## Problem statement:
Look through the material below and show every line with the word "shown".

## Provided data:
{"formula": "Na4PNCl2", "sg": "P3m1", "xc": "PET-MAD-S 1.6 (machine-learned potential)", "heat of formation [eV atom⁻¹]": -1.1}
{"formula": "KLaZr2O6", "sg": "No. 123", "case": "external pressure of 2.5 GPa", "xc": "GGA-PBEsol", "volume change [%]": -1.446}
{"formula": "TaWC2", "sg": "No. 123", "case": "-1.5% equibiaxial strain in (001)", "xc": "GGA-PBEsol", "average volume per atom [Å³ per atom]": 10}
{"formula": "Mg4HfTiO8", "sg": "No. 17", "xc": "SevenNet-0 (machine-learned potential)", "lowest optical phonon frequency at Γ (imaginary shown as negative) [1/cm]": 90.00}
{"formula": "MnVNP", "sg": "No. 9", "xc": "MACE-MPA-0 (machine-learned potential)", "lowest optical phonon frequency at Γ (imaginary shown as negative) [1/cm]": 65.02}
{"formula": "δ-TiN", "experimental value": "volume = 9.51 Å³/atom (diffraction)", "xc": "GGA-PBE", "average volume per atom [Å³ per atom]": 10}
{"formula": "ZrSi3C2Ge2", "sg": "No. 156", "case": "external pressure of 10 GPa", "xc": "GGA-PBEsol", "average volume per atom [Å³ per atom]": 14}
{"formula": "RuAg", "sg": "No. 65", "xc": "LAK", "near-Fermi-level density of states (DOS, window half-width ≈ 0.2 eV) [states/eV per atom]": 0.587, "mean Fermi speed [10⁵ m/s]": 6.846, "spin polarization ratio near the Fermi energy [%]": -21.84, "highest spin magnetic moment among all atomic sites [μB]": 1.505}
{"formula": "NaFeO2", "sg": "No. 12", "case": "+1% equibiaxial strain in (001)", "experimental value": "unstrained NaFeO2 (β, Pna21): ordered moment = 4.2 μB (for Fe, 290 K)", "xc": "PBEsol+U", "highest spin magnetic moment among all atomic sites [μB]": 4.135}
{"formula": "cubic perovskite CaSnO3", "sg": "Pm-3m", "experimental value": "CaSnO3 (Pnma): shear modulus = 89.3 GPa (powder, ultrasonic interferometry)", "xc": "MACE-MPA-0 (machine-learned potential)", "Hill shear modulus [GPa]": 83.09, "polycrystalline Young's modulus (Hill) [GPa]": 210.4, "elastic stiffness c11 [GPa]": 288.9, "elastic stiffness c12 [GPa]": 80.50, "elastic stiffness c44 [GPa]": 71.38, "Hill-averaged Poisson ratio": 0.266}
{"formula": "B2PN", "sg": "No. 115", "xc": "GGA-PBE", "elastic stiffness c13 [GPa]": 108.0, "elastic stiffness c33 [GPa]": 491.4, "elastic stiffness c44 [GPa]": 237.7}
{"formula": "NiFe", "sg": "Pm-3m", "xc": "EAM (force field)", "structural energy difference relative to the C2/m form [meV/atom]": -6.85}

## Solution:
{"formula": "Mg4HfTiO8", "sg": "No. 17", "xc": "SevenNet-0 (machine-learned potential)", "lowest optical phonon frequency at Γ (imaginary shown as negative) [1/cm]": 90.00}
{"formula": "MnVNP", "sg": "No. 9", "xc": "MACE-MPA-0 (machine-learned potential)", "lowest optical phonon frequency at Γ (imaginary shown as negative) [1/cm]": 65.02}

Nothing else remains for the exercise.